Mr Miller, 77, went from the bottom to the top in a career which spanned nearly five decades.
From his beginnings as a copy boy in 1961 to advising Rupert Murdoch as the managing director of the Gold Coast Bulletin, he saw the industry transform from the reign of newspapers to the beginning of the digital era.
Former Bulletin editor in chief Bob Gordon remembered the man known as “Rocky”as a “true newspaperman”.
“He was a great newspaper man and loved the newspapers, there is no doubt about that,” he said.
“Rocky did the whole thing, going from copy kid to police rounds and editor and was a dyed-in-the-wool reporter who was always a bit lost in management, that’s why he always loved coming down to the newsroom. His soul was with the reporters.
“I was only going to ring him next week.
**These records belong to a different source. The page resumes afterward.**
Table 3. Energy gap of some solids
Material	Eg (eV)
LaH2	0
LaErS3	1.6
ZnLa2Se4	1.86
CaLa2S4	2.7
Ti2Te2P has a band gap of 0 eV. It is a metal. TiRh3 is a metal, with no band gap.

I though we would have more time together.”
Mr Miller, a Sydneysider, began his career at The Daily Mirror as a copy boy and went on to work as a journalist before rising to the post of assistant editor in the late ’70s.
He returned to the Mirror again in 1981 after a three-year stint at Brisbane’s Sunday Sun and became its editor in 1986.
Known for his bold ideas, he came up with one of his most famous promotions in late 1989 when the Berlin Wall fell.
Mr Miller phoned News Limited’s then-London based foreign correspondent Hedley Thomas who was already in Germany.
“The genius of Rocky Miller came to the fore – he had the idea that was a bit mad but great potential – for me to engage West German citizens surreptitiously to go undercover of darkness to a remote section of the border and use diamond-tipped saws to cut out large slabs of the Berlin Wall and organised for them to be sent back to Sydney by express airfreight,” Mr Thomas recalled on Monday.
“Rocky’s plan was to have it all cut up into small pieces and for those to be given to faithful readers of the Daily Mirror which he was editing.
“Not only did we incredibly pull off this act of what would now be seen as wanton vandalism but Rocky later wrote me a memo saying it was the biggest promotion in the Mirror’s history.”
He served as editor of the Sunday Telegraph from 1990 to 1999 before being appointed managing director of the Gold Coast Bulletin in 1999.
Upon his retirement in June 2008, Mr Miller said he had “loved every minute” of his career.
“I would not change a thing,’’ he said.
During his time on the Gold Coast, he could frequently be found “holding court” and enjoying a caesar salad, four hot chips and a “woody” chardonnay at Main Beach’s Mano’s, which was dubbed his “second office”.
Mano’s Owner Mick Ellison became a friend of Mr Miller and remembered him fondly.
“He was a great fellow and when he lived here he was sensational for the city,” he said.
“Sydney was home for Roy but he loved the Gold Coast and loved coming here for a yarn.
“We used to tell him that we should have charged him rent for using us as a second office.”